When a readable ostrocon (a potsherd used as a writing surface) was found at a place called Khirbet Qelyafa (Hirbet Kaifeh) the fortress overlooking the Elah valley (where David fought Goliath), it changed all the hints at a nomadic group of tribes in Israel. The ostrocon dated from around the time in which king David would have lived and the inscription was interesting, both for its language, as well as its archaeological context.
    First of all, there were words in it that clearly represented some type of set kingdom such as king [מלך] and judge [שפט]. Second, there were words that were, although not non-existent in other Northwest Semitic languages, they were most typical of Hebrew, for example, "to do" [עשה] and "judge" someone [שפט]. Also, finding this ostrocon in the context of a fortress also showed the fallacy that Israel was just simply a nomadic tribe.
    Much work has been going on at Qelyafa, which fortress covers nearly 6 acres and is encircled by a 2300-foot-long city wall constructed of stones weighing up to eight tons each.
    A number of archaeologists have claimed that it might be the biblical city of Sha’arayim while many claim it was Judhaite or Canaanite fortress. This is a key strategic location in the biblical Kingdom of Judah, on the main road from Philistia and the Coastal Plain to Jerusalem and Hebron in the hill country. The city was constructed on bedrock, 2.3 hectares in area, surrounded by massive fortifications of megalithic stones. Five seasons of excavation were carried out in 2007-2011, five areas of the site were examined, and nearly 20% of the city has been uncovered. The expedition excavated 656-feet of the city wall, two gates, a pillar building like a small stable, and 10 houses. In this area one of the world's most famous battles took place, the battle between David and Goliath.
    The city has the most impressive First Temple period fortifications, including an encircling casemate city wall. The gates are of identical size, with one in the east and one in the south, and consist of four chambers. This is the only known city from the First Temple period with two gates. The urban planning of Khirbet Qeiyafa includes the casemate city wall and a belt of houses abutting the casemates, incorporating them as part of the construction. Such urban planning has not been found at any Canaanite or Philistine city, nor in the northern Kingdom of Israel, but is a typical feature of city planning in Judean cities: Beersheba, Tell Beit Mirsim, Tell en-Nasbeh and Tell Beth-Shemesh.
    Khirbet Qeiyafa is the earliest known example of this city plan and indicates that this pattern had already been developed by the time of King David.

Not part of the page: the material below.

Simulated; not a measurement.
{"formula": "V2O3", "space_group": "C2/c", "property": "the thermal expansion, the Grüneisen parameter, and the volume and bulk modulus when warm", "method": {"name": "quasi-harmonic phonons, starting from the crystal as relaxed in r²SCAN+U (U = 1 eV on V)", "program": "The DFT code; the learned potential PET-OMat", "settings": {"functional": "r2SCAN+U", "axes": true}, "run_in": "r²SCAN+U", "in_general": "Phonons at a few wavevectors are calculated with the crystal pulled and pushed, after relaxing it in the chosen functional. Grüneisen's relation gives the expansion, at the volume of 0 K. Further anharmonicity and magnetic disorder are left out. For 50 simple crystals at 300 K, PBEsol and r²SCAN were typically 5–10% off measurement, and one time in ten a quarter off (Adachi, 2009; Corruccini and Gniewek, 1961; others). The DFT code gives the forces and stresses. Our own scripts take the compliance and the phonons by finite differences, and sum over the modes. Learned potentials, on structures that they relaxed, usually guide the choice of wavevectors and swelling."}, "structure": {"cell": {"a": 8.631, "b": 5.074, "c": 5.545, "beta": 123.34}, "sites": [["V", "8f", 0.0955, 0.2469, 0.0482], ["O", "4e", 0, 0.0696, 0.25], ["O", "8f", 0.1527, 0.4, 0.7579]], "relaxed_in": "r²SCAN+U (U = 1 eV on V)", "starting_structure": "a measured one from the Crystallography Open Database"}, "values": {"mean_linear_thermal_expansion_at_300_K_by_r²SCAN+U_in_10⁻⁶/K": null, "mean_linear_thermal_expansion_from_300_to_1000_K_by_r²SCAN+U_in_10⁻⁶/K": null, "mean_Grüneisen_parameter_at_300_K_by_r²SCAN+U": null, "thermal_pressure_coefficient_at_300_K_by_r²SCAN+U_in_MPa/K": null, "Reuss_bulk_modulus_at_300_K_by_r²SCAN+U_in_GPa": null, "heat_capacity_at_constant_pressure_at_300_K_by_r²SCAN+U_in_J/(K·mol_of_atoms)": null, "volume_at_300_K_with_vibrations_by_r²SCAN+U_in_Å³_per_atom": null, "mean_linear_thermal_expansion_at_300_K_in_the_full_quasi-harmonic_approximation_by_r²SCAN+U_in_10⁻⁶/K": null, "share_of_the_positive_part_of_the_expansion_at_300_K_that_modes_with_a_negative_Grüneisen_parameter_cancel_by_r²SCAN+U_in_%": null, "thermal_expansion_along_a_at_300_K_by_r²SCAN+U_in_10⁻⁶/K": null, "thermal_expansion_along_b_at_300_K_by_r²SCAN+U_in_10⁻⁶/K": null, "thermal_expansion_along_c_at_300_K_by_r²SCAN+U_in_10⁻⁶/K": null, "lowest_thermal_expansion_in_any_direction_at_300_K_by_r²SCAN+U_in_10⁻⁶/K": null, "highest_thermal_expansion_in_any_direction_at_300_K_by_r²SCAN+U_in_10⁻⁶/K": null}, "notes_on_the_results": {"notes": ["Thermal expansion, quasi-harmonic to first order, in the DFT code with r²SCAN+U. The expansion isn't settled, since its modes vary too much over the zone: a set of wavevectors and a finer one give mean linear coefficients of 5.3 and 5.1 × 10⁻⁶/K, and differ by up to 2.6 in one direction. The numbers that follow may be far off, and aren't counted as results. The phonons are frozen waves at 2 special wavevectors, in supercells of up to 40 atoms, with the crystal pulled and pushed by up to 0.8%. As a check, a set that samples the zone more coarsely (one special wavevector, in a supercell of 40 atoms) gives a mean coefficient of 5.3 × 10⁻⁶/K and a mean Grüneisen parameter of 1.11. In one direction the two sets differ by up to 2.6. Both sets were chosen by the learned potential PET-OMat, which gives 8.2 × 10⁻⁶/K for the mean coefficient, on a structure that the potential relaxed and DFT didn't.", "At 300 K the mean linear coefficient is 5.1 × 10⁻⁶/K: 5.4 along a, 5.8 along b and 1.1 along c. The mean coefficient is 3.5 at 200 K, 5.9 at 400 K, 6.4 at 500 K, 6.8 at 700 K, 7.0 at 1000 K and 7.1 at 1300 K, and averages 6.5 from 300 to 1000 K. The modes and the stiffness are kept as at 0 K, so a real crystal's coefficient usually rises further when hot. At 100 K these wavevectors give 0.9, which may be far off, since they stand poorly for the lowest modes.", "At 300 K the coefficient is the mean Grüneisen parameter, 1.06, times the heat capacity, 3.03 J/(K cm³), over three times the bulk modulus, 209.9 GPa by Reuss's bound, all at the volume that zero-point motion gives at 0 K. The first two multiply to the thermal pressure coefficient, by which the pressure rises at fixed volume: 3.20 MPa/K. The full quasi-harmonic approximation, which lets the crystal soften as it swells and here, as a simplification, takes each frequency as a straight line in the strain, gives 5.2 × 10⁻⁶/K, and in insulators tends to overshoot.", "The lowest third of the modes, at 218 cm⁻¹ on average and with 80% of their kinetic energy on V, have a Grüneisen parameter of 0.51, and add 1.0 × 10⁻⁶/K to the mean coefficient. For the middle third (384 cm⁻¹, 70% on O) those are 1.32 and 2.2, and for the highest (555 cm⁻¹, 89% on O) 1.57 and 1.9. In the coarser set of wavevectors the parameters differ from these by up to 0.31, and the frequencies by up to 2%. Modes with a negative Grüneisen parameter cancel 3% of what the rest adds. In the coarser set that share is 0%.", "In so low a symmetry the expansion's principal directions needn't be the cell's axes. The three principal coefficients are 1.0, 5.8 and 8.4 × 10⁻⁶/K at 300 K. The lowest lies at 50° to a, 90° to b and 6° to c, and the highest at 40° to a, 90° to b and 84° to c. At that rate β changes by −0.25° for each 1000 K.", "Zero-point motion changes the static crystal's volume by +0.69%, and warming to 300 K by a further +0.20%, which makes 10.23 Å³ per atom. That takes the bulk modulus from the static crystal's 214.8 GPa to 208.4. The heat capacity at 300 K is 18.7 J/(K·mol of atoms) at constant volume, and 18.7 at constant pressure.", "The calculated modes' frequencies follow, in cm⁻¹ at the volume of 0 K, with each one's Grüneisen parameter under an even pressure in brackets. At q = (1/2, 1/2, 1/2), which stands for 50.0% of the zone: 131 (−0.86), 175 (0.38), 193 (1.35), 197 (−0.01), 221 (0.60), 228 (0.49), 229 (0.50), 236 (0.85), 269 (1.19), 294 (1.51), 302 (1.13), 311 (1.03), 351 (1.41), 368 (1.48), 379 (1.25), 394 (0.74), 402 (1.81), 416 (1.02), 456 (1.50), 458 (1.44), 475 (1.35), 485 (1.82), 489 (2.19), 523 (1.82), 526 (1.47), 544 (1.45), 603 (1.46), 607 (1.51), 646 (1.07), 656 (1.24). At the zone-boundary point q = (1, 0, 0), which stands for 50.0% of the zone: 152 (−0.29), 162 (0.33), 177 (−0.43), 207 (0.75), 218 (1.09), 228 (0.76), 229 (0.05), 257 (0.85), 259 (0.52), 296 (0.88), 328 (1.05), 332 (0.82), 340 (1.43), 357 (1.55), 379 (1.03), 394 (1.46), 397 (1.82), 404 (1.97), 442 (0.86), 459 (1.74), 477 (1.62), 480 (1.94), 491 (2.30), 519 (1.93), 540 (1.16), 548 (1.37), 575 (1.25), 611 (1.43), 631 (1.40), 666 (1.05). Here q is in the reciprocal axes of the conventional cell.", "In DFT the crystal is stable at the wavevectors that were calculated, near the volume that zero-point motion gives it, and hasn't been tested elsewhere. It is stable throughout the zone in the learned potential PET-OMat, on a structure that the potential relaxed and DFT didn't. Left out are defects, melting and other changes of phase, and any anharmonicity beyond the modes' shift with strain. The spins keep their order at 0 K, so what its loss does to the volume, which makes Invar and other magnets shrink, is left out too. Heat's excitation of an ion's low-lying d or f levels isn't calculated, so where such levels are unequally filled the axes can be far off. Our test in r²SCAN+U gave FeF₂ +8.3 × 10⁻⁶/K along c, where the measured coefficient is negative (Journal of Applied Physics 41, 5130, 1970)."]}, "run_times": {"this_calculation": ["The learned potential PET-OMat, relaxation, and quasi-harmonic phonons in supercells (10-atom unit cell): 2.8 min on 4 vCPUs (AMD EPYC).", "r²SCAN+U single point, 302 runs (spin-polarised): from 30 s (20 atoms, 240 k-points) to 7.4 min (40 atoms, 128 k-points) on 16 vCPUs, summing to 16 h.", "Together these used 249 vCPU-hours."]}}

    The city came to an end in a sudden destruction, as indicated by hundreds of restorable pottery vessels, stone utensils and metal objects left on the floors of the houses. Thus, during these five excavation seasons, very rich assemblages of pottery, stone tools and metal objects were found, as well as many cultic objects, scarabs, seals and the most famous Khirbet Qeiyafa ostracon, an inscription written with ink on a pottery sherd.
     The massive construction of Khirbet Qeiyafa and its urban planning clearly indicate central authority in Judah in the early 10th century BC, the time of King David.
This inscription was discovered in 2008 and dates to the late-11th/early-10th century B.C., around the time of the Biblical Saul and David. It may be the oldest Hebrew inscription yet discovered, and some scholars believe it to be Hebrew written in Early Alphabetic script, though others assert we cannot rule out other similar languages such as Phoenician.

    Ancient words for “judge,” “king,” and “slave” are visible but too many of the other letters are faded to permit a sure translation of the message.
    Since it has taken many years, in fact more than two centuries, of digging for Biblical artifacts, and now just recently discovering for certainty of the origin of the Davidic era and that of Solomon, one can only wonder how long it will take to find the same settings for Book of Mormon archaeology which, surely as that of the Bible, will one day come indisputedly out of the ground.